* TASK DETAILS
Transcribe each line below without altering anything.

---------- INPUT DATA ----------

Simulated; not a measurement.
{"formula": "CHCl3", "space_group": "Pnma", "property": "effective masses", "method": {"name": "r²SCAN+rVV10 without spin–orbit coupling or phonons, as the bare bands' conductivity masses, averaged over each edge's carriers at 300 K", "program": "The DFT code and BoltzTraP2 26.3.1"}, "notes": ["A carrier's mass is the harmonic mean over directions.", "The distance to the next band is the least at one k-point, among the states within 0.1 eV of the edge.", "Coordinates of k are in the reciprocal axes of the conventional cell.", "The remaining notes are on the crystal's structure and ground state.", "In a crystal of molecules, the gap in r²SCAN+rVV10 was typically 35 to 45% narrower than by G₀W₀ in our tests."], "caution": "Some of these results are doubtful; see the notes after them.", "structure": {"cell": {"a": 7.252, "b": 9.292, "c": 5.745}, "sites": [["C", "4c", 0.0858, 0.25, 0.0214], ["H", "4c", 0.4403, 0.25, 0.4339], ["Cl", "4c", 0.1027, 0.25, 0.7138], ["Cl", "8d", 0.1877, 0.0941, 0.1431]], "relaxed_in": "r²SCAN+rVV10", "starting_structure": "a measured one from the Crystallography Open Database"}, "values": {"electron_mass_mₑ": 1.5, "electron_masses_by_direction_mₑ": {"along c": 1.0, "along b": 1.2, "along a": 4.6}, "electron_density_of_states_mass_mₑ": 2.8, "effective_density_of_conduction_states_at_300_K_per_cm3": 1.2e+20, "conduction_bottom_at": "near k = (0, 0, 0.33)", "distance_to_the_next_conduction_band_eV": 0.03, "hole_mass_mₑ": 4.3, "hole_masses_by_direction_mₑ": {"along b": 2.5, "along c": 4.6, "along a": 13}, "hole_density_of_states_mass_mₑ": 7.1, "effective_density_of_valence_states_at_300_K_per_cm3": 4.7e+20, "valence_top_at": "near k = (0, 0, 0.33)", "distance_to_the_next_valence_band_eV": 0.0}, "ground_state": {"method": "r²SCAN+rVV10", "program": "dft", "energy_above_hull_meV_per_atom": 60, "magnetic_order": "none"}, "notes_on_the_results": {"notes": ["The remaining notes are on the crystal's structure and ground state.", "Its volume ends 5% smaller than in the measured structure from which it began. The calculation leaves out thermal and zero-point expansion."], "on_the_method": {"known_error": "We have no test on crystals of molecules or on bands as narrow as its holes', whose masses depend strongly on the functional, and whose real carriers often hop as small polarons."}}, "run_times": {"this_property": ["r²SCAN+rVV10 single point with band energies, 6 runs (20 atoms, 24 k-points): from 7 s (bands at 30 k-points) to 28 s (bands at 320 k-points) on 16 vCPUs, summing to 96 s.", "r²SCAN+rVV10 single point with band energies (20 atoms, 24 k-points, bands at 2 k-points): 10 s on 4 vCPUs (AMD EPYC).", "BoltzTraP2, band interpolation and Boltzmann transport (20 atoms, 13 bands, 532 irreducible k-points): 15 s on 4 vCPUs (AMD EPYC).", "Together these used 27 vCPU-minutes."]}}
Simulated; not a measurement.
{"formula": "Cm2Tc2O7", "space_group": "Fd-3m", "property": "magnetic ground state among collinear orders", "method": {"name": "r²SCAN", "program": "dft", "known_error": "On compounds of Ce, Yb and the actinides in our tests, it told rightly whether a magnet has a net moment or is an antiferromagnet in 29 of 41, and gave moments to 30 of 43 that have no magnetic order."}, "notes": ["The moments are spins alone, and a site's is that within a sphere whose radius is about 0.4 of its atom's shortest bond. That holds only a third to three quarters of a 4d or 5d ion's spin.", "A label such as O2 counts that element's sites, in the structure's order.", "The values with spin–orbit coupling rest on a further run, with no atom moved and the spins started along c. All the others leave it out.", "Nearly all the compounds of Cm from which the hull is built are copies of like elements' compounds, so a missing competing phase is likelier than usual.", "The fillings of the 5f orbitals in these states weren't compared, so some of the difference between them may not be a coupling of the spins."], "caution": "Some of these results are doubtful; see the notes after them.", "structure": {"origin_choice": 2, "cell": {"a": 10.408}, "sites": [["Cm", "16c", 0, 0, 0], ["Tc", "16d", 0.5, 0.5, 0.5], ["O", "8a", 0.125, 0.125, 0.125], ["O", "48f", 0.4191, 0.125, 0.125]], "relaxed_in": "r²SCAN", "starting_structure": "a guess, made by putting other elements into another crystal's structure, with its cell estimated from like compounds, by learned potentials and a fit to DFT's volumes"}, "values": {"magnetic_order": "antiferromagnetic", "kind_of_order_is_decided_in_this_method": true, "net_moment_μB_per_formula_unit": 0.0, "site_moments_μB": {"Cm": [6.29, -6.29], "Tc": [1.7, -1.7], "O2": [0.09, -0.09, 0.0]}, "with_spin_orbit": {"sizes_of_spin_moments_μB": {"Cm": 6.11, "Tc": 1.7}}, "without_it_on_the_same_k_points": {"sizes_of_spin_moments_μB": {"Cm": 6.29, "Tc": 1.7}}, "list_of_orders": [{"order": "the ground state's order (spins opposed in 2/3 of the Cm–Cm pairs at 3.69 Å, 1/3 of the Cm–Tc pairs at 3.69 Å, 2/3 of the Tc–Tc pairs at 3.69 Å and 2/3 of the Cm–Tc pairs at 5.21 Å)", "energy_meV_per_magnetic_atom": -37}, {"order": "spins opposed in 2/3 of the Cm–Cm pairs at 3.69 Å, 2/3 of the Cm–Tc pairs at 3.69 Å, 2/3 of the Tc–Tc pairs at 3.69 Å and 1/3 of the Cm–Tc pairs at 5.21 Å", "energy_meV_per_magnetic_atom": -35}, {"order": "spins opposed in 2/3 of the Cm–Cm pairs at 3.69 Å, 1/3 of the Cm–Tc pairs at 3.69 Å, 2/3 of the Tc–Tc pairs at 3.69 Å and all of the Cm–Tc pairs at 5.21 Å", "energy_meV_per_magnetic_atom": -33}, {"order": "parallel spins", "energy_meV_per_magnetic_atom": 0}, {"order": "Cm opposed to Tc (spins opposed in none of the Cm–Cm pairs at 3.69 Å, all of the Cm–Tc pairs at 3.69 Å, none of the Tc–Tc pairs at 3.69 Å and all of the Cm–Tc pairs at 5.21 Å)", "energy_meV_per_magnetic_atom": 1.0}]}, "ground_state": {"method": "r²SCAN", "program": "dft", "energy_above_hull_meV_per_atom": 0}, "notes_on_the_results": {"notes": ["By their coarse meshes of k-points, the list's energies can be several meV off.", "Spins are opposed in 2/3 of the Cm–Cm pairs at 3.68 Å and in 1/3 of the Cm–Tc pairs at 3.68 Å.", "This is the lowest state found from 23 collinear starts. The list's distances and energies, per Cm or Tc atom, are from rougher runs with fewer k-points, on the structure relaxed from parallel spins. With the two compared states relaxed and with the full k-points, this state lies 40 meV per Cm or Tc atom below parallel spins. The list leaves out further states, from −33 up.", "In its magnetic order, a distortion shifts atoms by up to 0.03 Å, which is averaged out in the structure that is given. Before that averaging, Cm has 8 O at 2.25 to 2.57 Å.", "Without a U, the gap in r²SCAN of a compound with moments on an open d shell can be several times too narrow."]}}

----------

* YOUR RESPONSE
Simulated; not a measurement.
{"formula": "CHCl3", "space_group": "Pnma", "property": "effective masses", "method": {"name": "r²SCAN+rVV10 without spin–orbit coupling or phonons, as the bare bands' conductivity masses, averaged over each edge's carriers at 300 K", "program": "The DFT code and BoltzTraP2 26.3.1"}, "notes": ["A carrier's mass is the harmonic mean over directions.", "The distance to the next band is the least at one k-point, among the states within 0.1 eV of the edge.", "Coordinates of k are in the reciprocal axes of the conventional cell.", "The remaining notes are on the crystal's structure and ground state.", "In a crystal of molecules, the gap in r²SCAN+rVV10 was typically 35 to 45% narrower than by G₀W₀ in our tests."], "caution": "Some of these results are doubtful; see the notes after them.", "structure": {"cell": {"a": 7.252, "b": 9.292, "c": 5.745}, "sites": [["C", "4c", 0.0858, 0.25, 0.0214], ["H", "4c", 0.4403, 0.25, 0.4339], ["Cl", "4c", 0.1027, 0.25, 0.7138], ["Cl", "8d", 0.1877, 0.0941, 0.1431]], "relaxed_in": "r²SCAN+rVV10", "starting_structure": "a measured one from the Crystallography Open Database"}, "values": {"electron_mass_mₑ": 1.5, "electron_masses_by_direction_mₑ": {"along c": 1.0, "along b": 1.2, "along a": 4.6}, "electron_density_of_states_mass_mₑ": 2.8, "effective_density_of_conduction_states_at_300_K_per_cm3": 1.2e+20, "conduction_bottom_at": "near k = (0, 0, 0.33)", "distance_to_the_next_conduction_band_eV": 0.03, "hole_mass_mₑ": 4.3, "hole_masses_by_direction_mₑ": {"along b": 2.5, "along c": 4.6, "along a": 13}, "hole_density_of_states_mass_mₑ": 7.1, "effective_density_of_valence_states_at_300_K_per_cm3": 4.7e+20, "valence_top_at": "near k = (0, 0, 0.33)", "distance_to_the_next_valence_band_eV": 0.0}, "ground_state": {"method": "r²SCAN+rVV10", "program": "dft", "energy_above_hull_meV_per_atom": 60, "magnetic_order": "none"}, "notes_on_the_results": {"notes": ["The remaining notes are on the crystal's structure and ground state.", "Its volume ends 5% smaller than in the measured structure from which it began. The calculation leaves out thermal and zero-point expansion."], "on_the_method": {"known_error": "We have no test on crystals of molecules or on bands as narrow as its holes', whose masses depend strongly on the functional, and whose real carriers often hop as small polarons."}}, "run_times": {"this_property": ["r²SCAN+rVV10 single point with band energies, 6 runs (20 atoms, 24 k-points): from 7 s (bands at 30 k-points) to 28 s (bands at 320 k-points) on 16 vCPUs, summing to 96 s.", "r²SCAN+rVV10 single point with band energies (20 atoms, 24 k-points, bands at 2 k-points): 10 s on 4 vCPUs (AMD EPYC).", "BoltzTraP2, band interpolation and Boltzmann transport (20 atoms, 13 bands, 532 irreducible k-points): 15 s on 4 vCPUs (AMD EPYC).", "Together these used 27 vCPU-minutes."]}}
Simulated; not a measurement.
{"formula": "Cm2Tc2O7", "space_group": "Fd-3m", "property": "magnetic ground state among collinear orders", "method": {"name": "r²SCAN", "program": "dft", "known_error": "On compounds of Ce, Yb and the actinides in our tests, it told rightly whether a magnet has a net moment or is an antiferromagnet in 29 of 41, and gave moments to 30 of 43 that have no magnetic order."}, "notes": ["The moments are spins alone, and a site's is that within a sphere whose radius is about 0.4 of its atom's shortest bond. That holds only a third to three quarters of a 4d or 5d ion's spin.", "A label such as O2 counts that element's sites, in the structure's order.", "The values with spin–orbit coupling rest on a further run, with no atom moved and the spins started along c. All the others leave it out.", "Nearly all the compounds of Cm from which the hull is built are copies of like elements' compounds, so a missing competing phase is likelier than usual.", "The fillings of the 5f orbitals in these states weren't compared, so some of the difference between them may not be a coupling of the spins."], "caution": "Some of these results are doubtful; see the notes after them.", "structure": {"origin_choice": 2, "cell": {"a": 10.408}, "sites": [["Cm", "16c", 0, 0, 0], ["Tc", "16d", 0.5, 0.5, 0.5], ["O", "8a", 0.125, 0.125, 0.125], ["O", "48f", 0.4191, 0.125, 0.125]], "relaxed_in": "r²SCAN", "starting_structure": "a guess, made by putting other elements into another crystal's structure, with its cell estimated from like compounds, by learned potentials and a fit to DFT's volumes"}, "values": {"magnetic_order": "antiferromagnetic", "kind_of_order_is_decided_in_this_method": true, "net_moment_μB_per_formula_unit": 0.0, "site_moments_μB": {"Cm": [6.29, -6.29], "Tc": [1.7, -1.7], "O2": [0.09, -0.09, 0.0]}, "with_spin_orbit": {"sizes_of_spin_moments_μB": {"Cm": 6.11, "Tc": 1.7}}, "without_it_on_the_same_k_points": {"sizes_of_spin_moments_μB": {"Cm": 6.29, "Tc": 1.7}}, "list_of_orders": [{"order": "the ground state's order (spins opposed in 2/3 of the Cm–Cm pairs at 3.69 Å, 1/3 of the Cm–Tc pairs at 3.69 Å, 2/3 of the Tc–Tc pairs at 3.69 Å and 2/3 of the Cm–Tc pairs at 5.21 Å)", "energy_meV_per_magnetic_atom": -37}, {"order": "spins opposed in 2/3 of the Cm–Cm pairs at 3.69 Å, 2/3 of the Cm–Tc pairs at 3.69 Å, 2/3 of the Tc–Tc pairs at 3.69 Å and 1/3 of the Cm–Tc pairs at 5.21 Å", "energy_meV_per_magnetic_atom": -35}, {"order": "spins opposed in 2/3 of the Cm–Cm pairs at 3.69 Å, 1/3 of the Cm–Tc pairs at 3.69 Å, 2/3 of the Tc–Tc pairs at 3.69 Å and all of the Cm–Tc pairs at 5.21 Å", "energy_meV_per_magnetic_atom": -33}, {"order": "parallel spins", "energy_meV_per_magnetic_atom": 0}, {"order": "Cm opposed to Tc (spins opposed in none of the Cm–Cm pairs at 3.69 Å, all of the Cm–Tc pairs at 3.69 Å, none of the Tc–Tc pairs at 3.69 Å and all of the Cm–Tc pairs at 5.21 Å)", "energy_meV_per_magnetic_atom": 1.0}]}, "ground_state": {"method": "r²SCAN", "program": "dft", "energy_above_hull_meV_per_atom": 0}, "notes_on_the_results": {"notes": ["By their coarse meshes of k-points, the list's energies can be several meV off.", "Spins are opposed in 2/3 of the Cm–Cm pairs at 3.68 Å and in 1/3 of the Cm–Tc pairs at 3.68 Å.", "This is the lowest state found from 23 collinear starts. The list's distances and energies, per Cm or Tc atom, are from rougher runs with fewer k-points, on the structure relaxed from parallel spins. With the two compared states relaxed and with the full k-points, this state lies 40 meV per Cm or Tc atom below parallel spins. The list leaves out further states, from −33 up.", "In its magnetic order, a distortion shifts atoms by up to 0.03 Å, which is averaged out in the structure that is given. Before that averaging, Cm has 8 O at 2.25 to 2.57 Å.", "Without a U, the gap in r²SCAN of a compound with moments on an open d shell can be several times too narrow."]}}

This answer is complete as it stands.